### PROMPT:
Using the page text on __builtin_clz and the fp16_to_fp32 function, give short answers to these questions.
1. What does __builtin_clz(0xFFFFFFFF) return?
2. According to the GCC manual, what is the result when x = 0?
3. What kind of arithmetic will the implementation of fp16_to_fp32 avoid?

### PAGE TEXT:
■ ■ ■ ■

Example 4: For x = 0xFFFFFFFF (which is 4294967295 in decimal)
- Binary representation: 11111111 11111111 11111111 11111111
- There are no leading zeros.
- Output: __builtin_clz(0xFFFFFFFF) returns 0.
Example 5: For x = 0 (undefined behavior)
- Binary representation: 00000000 00000000 00000000 00000000
- Since x = 0, the result is undefined according to the GCC manual.
- Output: undefined.

Next, you will implement the fp16_to_fp32 function, which converts a 16-bit floating-point number in IEEE half-precision format (bit representation) to a 32-bit floating-point number in IEEE single-precision format (bit representation). This implementation will avoid using any floating-point arithmetic and will utilize the clz function discussed earlier.

■ ■ ■ ■

### DATASET EXCERPT:
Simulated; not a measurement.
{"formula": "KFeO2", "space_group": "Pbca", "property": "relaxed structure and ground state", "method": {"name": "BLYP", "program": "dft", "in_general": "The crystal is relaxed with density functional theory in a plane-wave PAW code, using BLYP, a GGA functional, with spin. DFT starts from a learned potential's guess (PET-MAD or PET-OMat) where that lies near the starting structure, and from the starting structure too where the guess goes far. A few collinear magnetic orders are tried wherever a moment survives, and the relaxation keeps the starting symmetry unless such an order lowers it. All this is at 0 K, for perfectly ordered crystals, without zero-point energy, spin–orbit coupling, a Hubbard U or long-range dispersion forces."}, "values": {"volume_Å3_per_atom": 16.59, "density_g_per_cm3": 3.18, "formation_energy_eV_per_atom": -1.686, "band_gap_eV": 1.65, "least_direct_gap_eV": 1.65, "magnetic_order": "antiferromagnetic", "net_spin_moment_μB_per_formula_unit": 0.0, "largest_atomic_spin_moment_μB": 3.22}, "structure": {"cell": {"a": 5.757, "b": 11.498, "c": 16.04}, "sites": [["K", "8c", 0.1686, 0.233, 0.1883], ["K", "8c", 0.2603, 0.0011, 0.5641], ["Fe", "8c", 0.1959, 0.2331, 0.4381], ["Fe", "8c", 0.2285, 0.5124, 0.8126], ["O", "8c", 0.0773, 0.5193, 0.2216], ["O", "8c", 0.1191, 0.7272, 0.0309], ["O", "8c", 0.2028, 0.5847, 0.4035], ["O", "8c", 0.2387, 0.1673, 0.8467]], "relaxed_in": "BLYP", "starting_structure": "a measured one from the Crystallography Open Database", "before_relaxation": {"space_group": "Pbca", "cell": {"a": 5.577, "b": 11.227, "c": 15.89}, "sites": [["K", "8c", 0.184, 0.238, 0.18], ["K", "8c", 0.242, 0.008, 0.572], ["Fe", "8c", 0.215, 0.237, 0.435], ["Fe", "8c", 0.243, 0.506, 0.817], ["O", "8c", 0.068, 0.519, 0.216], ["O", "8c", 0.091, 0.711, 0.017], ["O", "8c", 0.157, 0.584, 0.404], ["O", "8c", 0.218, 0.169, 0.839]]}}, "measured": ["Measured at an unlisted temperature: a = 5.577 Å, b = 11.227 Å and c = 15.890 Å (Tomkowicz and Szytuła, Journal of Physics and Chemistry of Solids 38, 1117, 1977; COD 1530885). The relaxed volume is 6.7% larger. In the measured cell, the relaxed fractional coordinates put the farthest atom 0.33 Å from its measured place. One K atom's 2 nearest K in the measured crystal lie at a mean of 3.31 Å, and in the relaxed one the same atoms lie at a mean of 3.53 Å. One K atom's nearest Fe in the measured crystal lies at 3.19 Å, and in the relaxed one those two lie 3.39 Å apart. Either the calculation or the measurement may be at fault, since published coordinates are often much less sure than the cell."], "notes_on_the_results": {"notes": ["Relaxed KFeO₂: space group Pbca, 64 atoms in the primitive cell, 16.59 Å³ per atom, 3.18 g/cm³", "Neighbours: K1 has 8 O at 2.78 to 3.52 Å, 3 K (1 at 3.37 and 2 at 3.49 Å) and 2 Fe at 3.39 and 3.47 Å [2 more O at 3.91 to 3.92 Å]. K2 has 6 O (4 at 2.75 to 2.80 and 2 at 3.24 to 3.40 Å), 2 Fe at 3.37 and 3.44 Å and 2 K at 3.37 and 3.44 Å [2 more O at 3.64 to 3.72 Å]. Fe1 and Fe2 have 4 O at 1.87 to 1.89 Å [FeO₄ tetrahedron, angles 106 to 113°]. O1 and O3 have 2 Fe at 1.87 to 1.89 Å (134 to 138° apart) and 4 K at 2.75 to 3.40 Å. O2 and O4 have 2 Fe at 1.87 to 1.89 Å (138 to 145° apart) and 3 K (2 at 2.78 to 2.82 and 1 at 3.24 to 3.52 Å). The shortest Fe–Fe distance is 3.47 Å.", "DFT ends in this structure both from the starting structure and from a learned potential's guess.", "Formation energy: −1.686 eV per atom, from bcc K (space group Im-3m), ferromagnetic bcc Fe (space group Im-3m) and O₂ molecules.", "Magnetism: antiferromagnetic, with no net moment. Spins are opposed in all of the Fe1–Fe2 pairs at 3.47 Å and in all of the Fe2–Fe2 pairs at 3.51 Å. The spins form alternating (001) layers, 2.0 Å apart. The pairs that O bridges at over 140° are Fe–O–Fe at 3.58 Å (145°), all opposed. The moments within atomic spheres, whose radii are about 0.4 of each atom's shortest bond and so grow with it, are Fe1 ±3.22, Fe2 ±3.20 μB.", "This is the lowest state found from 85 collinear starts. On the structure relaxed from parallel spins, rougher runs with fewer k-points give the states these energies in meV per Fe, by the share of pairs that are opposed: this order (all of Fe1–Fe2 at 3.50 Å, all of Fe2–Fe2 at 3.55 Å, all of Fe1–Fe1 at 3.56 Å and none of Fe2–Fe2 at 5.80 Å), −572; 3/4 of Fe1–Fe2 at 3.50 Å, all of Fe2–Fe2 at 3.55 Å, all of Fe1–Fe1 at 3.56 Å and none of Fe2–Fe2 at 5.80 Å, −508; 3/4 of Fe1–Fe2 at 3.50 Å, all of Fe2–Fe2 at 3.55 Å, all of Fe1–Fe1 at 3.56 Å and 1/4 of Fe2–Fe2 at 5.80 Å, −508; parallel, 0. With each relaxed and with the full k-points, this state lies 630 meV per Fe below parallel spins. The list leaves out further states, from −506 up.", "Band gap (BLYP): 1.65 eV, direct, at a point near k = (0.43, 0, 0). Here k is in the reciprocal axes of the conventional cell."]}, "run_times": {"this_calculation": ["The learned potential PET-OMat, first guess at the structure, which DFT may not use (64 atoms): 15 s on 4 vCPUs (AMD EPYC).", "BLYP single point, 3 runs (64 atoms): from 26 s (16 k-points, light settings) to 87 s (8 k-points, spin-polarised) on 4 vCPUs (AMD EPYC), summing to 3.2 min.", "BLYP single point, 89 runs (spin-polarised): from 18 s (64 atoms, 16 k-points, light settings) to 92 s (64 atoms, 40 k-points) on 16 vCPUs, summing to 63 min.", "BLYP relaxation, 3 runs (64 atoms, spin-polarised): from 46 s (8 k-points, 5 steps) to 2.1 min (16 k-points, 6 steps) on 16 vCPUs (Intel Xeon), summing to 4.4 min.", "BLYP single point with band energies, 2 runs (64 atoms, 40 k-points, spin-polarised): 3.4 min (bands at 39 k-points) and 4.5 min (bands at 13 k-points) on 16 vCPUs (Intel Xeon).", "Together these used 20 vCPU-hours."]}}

■ ■ ■ ■

### RESPONSE TO THIS TASK:
1. 0
2. Undefined
3. Floating-point arithmetic